Once the basics are addressed, cybersecurity teams can return to the issue of the current threat landscape. Ransomware 3.0 lurks in the shadows ready to strike. Addressing next-gen ransomware requires next-gen data management. Modern platforms protect and defend backups as well as production data, leveraging a range of technologies to deliver immutable snapshots of data, which means data becomes locked and cannot be moved or manipulated in any way without multifactor authentication. Strong encryption and off-site, cloud-based data isolation add extra layers of protection to make life exceedingly difficult for Ransomware 3.0 campaigns.

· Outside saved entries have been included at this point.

{"compound": "orthorhombic boron nitride", "space_group": "Fmm2", "system": "+2% biaxial (010) strain at constant perpendicular cell length", "method": "rev-vdW-DF2", "average of the two in-plane principal stresses (tension taken as positive) [GPa]": 19.57}
{"compound": "tetragonal RbF₂ (rubidium fluoride)", "space_group": "I4/mmm", "system": "+2% [100] uniaxial strain", "method": "r2SCAN+D4", "V/N [A^3/atom]": 18.6}
{"compound": "tetragonal Mg₂AgGaTe₄ (magnesium silver gallium telluride)", "space_group": "I4̄2m", "method": "PBEsol", "ΘD (elastic) [K]": 178.5}
{"compound": "tetragonal Ba-Ca-Mg compound BaCaMg", "space_group": "I4mm", "system": "(110) in-plane biaxial strain of +1%", "method": "r2SCAN", "lowest optical phonon frequency at Γ (imaginary shown as negative) [cm⁻¹]": 84.40}
{"compound": "fluorite-type platinum dialuminide", "space_group": "Fm3̄m", "system": "+2.4% [111] uniaxial strain", "method": "MEAM (force field)", "V/N [A^3/atom]": 17.9, "measured": "unstrained PtAl2 (Fm-3m): volume = 17.20 Å³/atom (diffraction)"}
{"compound": "orthorhombic Zr-Ta-Ir-Rh compound Zr₆Ta₃IrRh₂", "space_group": "Cmmm", "method": "LDA", "density of states N(E) averaged over approximately EF ± 0.4 eV [states/eV per atom]": 0.913}
{"compound": "cubic Nb-Ni-Pt compound Nb₆NiPt", "space_group": "Pm3̄", "method": "PET-OMat-S (machine-learned potential)", "lowest optical phonon frequency at Γ (imaginary shown as negative) [cm⁻¹]": 114.2}
{"compound": "tetragonal Ir-Ga-Al compound Ir₄Ga₃Al", "space_group": "P4/mmm", "method": "PET-OMat-S (machine-learned potential)", "remark": "without LO-TO splitting", "top zone-centre optical mode [cm⁻¹]": 348}
{"compound": "chalcopyrite magnesium silicon nitride", "system": "at 10 GPa", "method": "PBEsol", "lowest optical phonon frequency at Γ (imaginary shown as negative) [cm⁻¹]": 302.4, "lattice thermal conductivity at room temperature, averaged over x, y and z [W m⁻¹ K⁻¹]": 65.98, "lattice thermal conductivity κ⊥ (normal to c) at room temperature [W m⁻¹ K⁻¹]": 69.56, "lattice contribution to the c-axis thermal conductivity at room temperature [W m⁻¹ K⁻¹]": 58.80, "Tr(κL)/3 at room temperature with zero isotopic mass variance [W m⁻¹ K⁻¹]": 70.20, "measured": "MgSiN2 (Pna21) at ambient pressure: thermal conductivity = 21.9 W/(m K) (ceramic), thermal conductivity = 23 W/(m K) (polycrystal, 300 K)"}
{"compound": "tetragonal In-Sc-Os compound In₃Sc₂Os", "space_group": "P4/mmm", "method": "r2SCAN", "remark": "without LO-TO splitting", "top zone-centre optical mode [cm⁻¹]": 298}
{"compound": "hexagonal TiCoGe (titanium cobalt germanide)", "space_group": "P6̄2m", "system": "-1.2% [112̄0] uniaxial strain", "method": "PET-OMat-S (machine-learned potential)", "V/N [A^3/atom]": 13.7}
{"compound": "monoclinic Mo₂WSTe₃Se₂", "space_group": "Cm", "system": "(001) in-plane biaxial strain of +3%", "method": "HSE06", "calculated lowest direct bandgap [eV]": 1.381}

compound & symmetry & theory & calculated bandgap energy [eV] \\
\hline
monoclinic CuGeSiP3 & Cc, monoclinic & HSE06 & 0.79 \\
Na2(BF4)(BH4) & P3m1 & HSE06 & 7.71 \\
Computed values

Compound  Symmetry  Theory  Calculated energy band gap [eV]
LaThP₂  P4/mmm, No. 123  DFT (PBEsol)  0.00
First-principles data

At the hybrid DFT (HSE06) level, FrNaS (space group P4/nmm) shows a computed band gap of 3.03 eV.
At the hybrid DFT (HSE06) level, CaEuCu2Sb2 (space group P-3m1) shows a computed band gap of 0.00 eV.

These data-management platforms are also adept at early detection of ransomware attacks, through advanced AI, and are capable of responding automatically with recovery-based actions based on predefined Recovery Point Objectives (RPO) and Recovery Time Objectives (RTO). This can be the difference between a prolonged (and hence, expensive) cybersecurity attack and downtime, and one that causes minimal disruption.

The fundamentals of prevention work well with a next-gen data-management platform that delivers protection, detection, and response as out-of-the-box standards. Organizations that operate critical infrastructure will reap a range of benefits from such solutions, but only if the teams responsible for securing, protecting, and managing data work together. IT normally backs up and protects data, while security focuses on preventing threats. Today, these teams must find ways of integrating one another’s practices to build greater cyber resilience and business continuity.

Completing the chain

This need brings us full circle to the fundamentals. Disaster-recovery drills must involve stakeholders from IT and security. Roles and responsibilities may have to change to ensure that a breach, exfiltration, or other negative event creates the minimum impact, and that critical infrastructure remains offline for the minimum possible period.

Cybersecurity is the responsibility of us all. Training, culture changes, and organizational redesigns may be necessary to get this message across, but it will be worth it. The regional oil and gas industry can ill afford a showdown with today’s threat actors without the strategies and weapons to fight them off efficiently.